#### DIRECTIONS:
Scan the lines below for "theoretical" and copy the matches.

#### DATA SUPPLIED:

▶

DFT results

According to r2SCAN, GaAgSeS (space group Cc) has a bulk modulus of 61 GPa.
According to HSE06, Li2C2 (space group Immm) has a volume of 11.6 Å³/atom. Experimentally, it has a volume of 11.99 Å³/atom (diffraction).
At the r2SCAN+rVV10 level, CdZnSeS (space group R3m) shows a lattice thermal conductivity in its best direction at 300 K by the Boltzmann equation in r2SCAN of 5.45 W/(m K).
At the r2SCAN+rVV10 level, monoclinic GeAs (space group C2/m) shows a formation energy of -0.06 eV/atom.
At the HSE06 level, YSF (space group P63/mmc) shows a theoretical band gap of 3.57 eV.
According to Boltzmann equation in r2SCAN, with Mg's mass set to 112.4, ordered MgTe0.25Se0.75 (space group R3m) (temperature: 300, mass of: Mg, mass: 112.4) has a share of the lattice thermal conductivity that is tunnelling between modes at 300 K by the Boltzmann equation in r2SCAN, with one element's mass changed of 1.00 %, a share of the heat-carrying phonons' scattering that is by four-phonon collisions at 300 K by the Boltzmann equation in r2SCAN, with one element's mass changed of 14.0 %, a free path beyond which half of the heat is carried at 300 K by the Boltzmann equation in r2SCAN, with one element's mass changed of 93.5 nm, a lattice thermal conductivity along a at 300 K by the Boltzmann equation in r2SCAN, with one element's mass changed of 8.41 W/(m K), a lattice thermal conductivity along b at 300 K by the Boltzmann equation in r2SCAN, with one element's mass changed of 8.41 W/(m K) and a lattice thermal conductivity along c at 300 K by the Boltzmann equation in r2SCAN, with one element's mass changed of 6.37 W/(m K).
According to r2SCAN+rVV10, the (112) facet of In2CuAsTe2 (space group Imm2) has a surface energy of 0.53 J/m2.
According to G0W0 from r2SCAN (with r2SCAN's spin-orbit coupling added), In2Se3 (space group P-3m1) has a theoretical least direct gap by G0W0 with spin-orbit coupling of 1.30 eV and a theoretical excess of the least direct gap over the band gap by G0W0 with spin-orbit coupling of 0.51 eV.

An O atom (bonded to 1 In and 3 Zn; 3.70 Å from the defect) at an O vacancy holding one H (charge -1; as H on metal; the missing O was bonded to 2 In and 1 Ga; nearest metals In at 1.9 Å, Ga at 1.9 Å, In at 2.1 Å, Zn at 3.9 Å and Zn at 3.9 Å) in a-InGaZnO4 (low density, 5.53 g/cc) was studied in r²SCAN (remark: such values missed their lab check; a learned potential made the glass; metals trap two of the electrons, and in HSE06 such forms are almost never as stable as charge +1), where its ¹⁷O quadrupolar coupling constant C_Q equals 2.19 MHz and its quadrupolar asymmetry equals 0.71.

Simulation summary

Calculations on BaZnBO3F in P-6 (+3% biaxial strain in the (11-20) plane) with TASK yield a computed minimum vertical band gap of 6.291 eV. Calculations on MgHfIr2 in Fm-3m with rev-vdW-DF2 yield a computed band gap of 0.00 eV. Calculations on Ni3Ag2AuIn6 in #148 with r2SCAN yield a N(E) within ~0.4 eV of EF of 0.449 states/eV per atom, a Γ-point frequency of the computational cell's topmost phonon branch of 221.1 cm^-1 and an energy relative to the composition-weighted average of NiAuIn2 and NiAgIn2 in their P-3m1 forms of 1.800 meV per atom. Calculations on MgLa2GeO6 in R-3 (at 10 GPa) with PBEsol yield a lowest zone-center optical phonon frequency (negative if imaginary) of 31.71 cm^-1.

◀

#### WRITTEN ANSWER:
At the HSE06 level, YSF (space group P63/mmc) shows a theoretical band gap of 3.57 eV.
According to G0W0 from r2SCAN (with r2SCAN's spin-orbit coupling added), In2Se3 (space group P-3m1) has a theoretical least direct gap by G0W0 with spin-orbit coupling of 1.30 eV and a theoretical excess of the least direct gap over the band gap by G0W0 with spin-orbit coupling of 0.51 eV.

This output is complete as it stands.